If $X \sim N(0,1)$, then what is the joint probability distribution of $(X+1,X)$?

An attempt: $f(x,x+1)=f(x|x+1)f(x+1)=f(x+1)$, so $N((0,0),(0,0;0,1))$. Note sure though...


First, define $Y=X+1$ to make the notation easier. What you are looking for is the pdf of YX. Here it is:

$$ f_{YX}(y,x) = f_{Y|X}(y|x)f_X(x).$$

We know $f_X(x)$, so the question is what is $f_{Y|X}(y|x)$ ?

The answer is the following. If we know that $X=x$, then $Y=X+1 = x+1$. So $Y$ is a constant, with pdf given by $\delta(y-(x+1))$. Note that this is Dirac's delta.

The overall pdf:

$$ f_{YX}(y,x) = \delta(y-(x+1)) \frac{1}{\sqrt{2\pi}}\exp(-x^2/2). $$

In other words, the pdf is zero whenever $y\neq x+1$. (You could also say that for $y=x+1$ it is equal to "infinity", but this is not very informative).

How to complete this task =
Use the forum thread on the joint distribution of X+1 and X to answer these questions.
(a) What distribution does X have in the opening question?
(b) How is Y defined to make the notation easier?
(c) When is the overall pdf zero, according to the reply?

Entries provided =

First-principles data

Crystal; Space group; Method; Result
tetragonal GaIn₃Zn₄Ca₂; P4̄m2; r²SCAN; "average Ca Bader charge 1.40 e; average Zn Bader charge -0.31 e; average In Bader charge -0.41 e; average Ga Bader charge -0.34 e"
Mg2Cu2Si; C2/c; r²SCAN; "average Mg Bader charge 1.59 e; average Cu Bader charge -1.04 e; average Si Bader charge -1.09 e"
monoclinic SnCoLa₂O₆; P2₁/c; r²SCAN+U; "average La Bader charge 2.16 e; average Co Bader charge 1.40 e; average Sn Bader charge 2.51 e; average O Bader charge -1.37 e"
Tl3Cd2MnF9; P-3m1; r²SCAN+U; "average Tl Bader charge 0.89 e; average Cd Bader charge 1.49 e; average Mn Bader charge 1.66 e; average F Bader charge -0.81 e"
monoclinic C₈H₁₂CuN₄O₆V₂; P2₁/c; r²SCAN+rVV10; "average Cu Bader charge 1.20 e; average V Bader charge 2.24 e; average C Bader charge 0.54 e; average O Bader charge -1.01 e; average N Bader charge -1.32 e; average H Bader charge 0.11 e"
hexagonal FeSc₆Ge₂; P6̄2m; r²SCAN; "average Sc Bader charge 1.33 e; average Fe Bader charge -3.26 e; average Ge Bader charge -2.37 e"
monoclinic NbPbRbO₄; P2₁/m; r²SCAN; "average Rb Bader charge 0.88 e; average Pb Bader charge 1.31 e; average Nb Bader charge 2.64 e; average O Bader charge -1.21 e"
tetragonal CoLaSb₂; P4/nmm; r²SCAN; "average La Bader charge 1.51 e; average Co Bader charge -0.19 e; average Sb Bader charge -0.66 e"
hexagonal Ni₂La₂GeP; P6̄m2; r²SCAN; "average La Bader charge 1.54 e; average Ni Bader charge -0.45 e; average Ge Bader charge -0.92 e; average P Bader charge -1.26 e"
trigonal Ir₂CaP₂; P3₂21; r²SCAN; "average Ca Bader charge 1.47 e; average Ir Bader charge -0.54 e; average P Bader charge -0.19 e"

Reply to the exercise =
(a) X has the distribution $N(0,1)$.
(b) Y is defined as $Y=X+1$.
(c) The pdf is zero whenever $y\neq x+1$.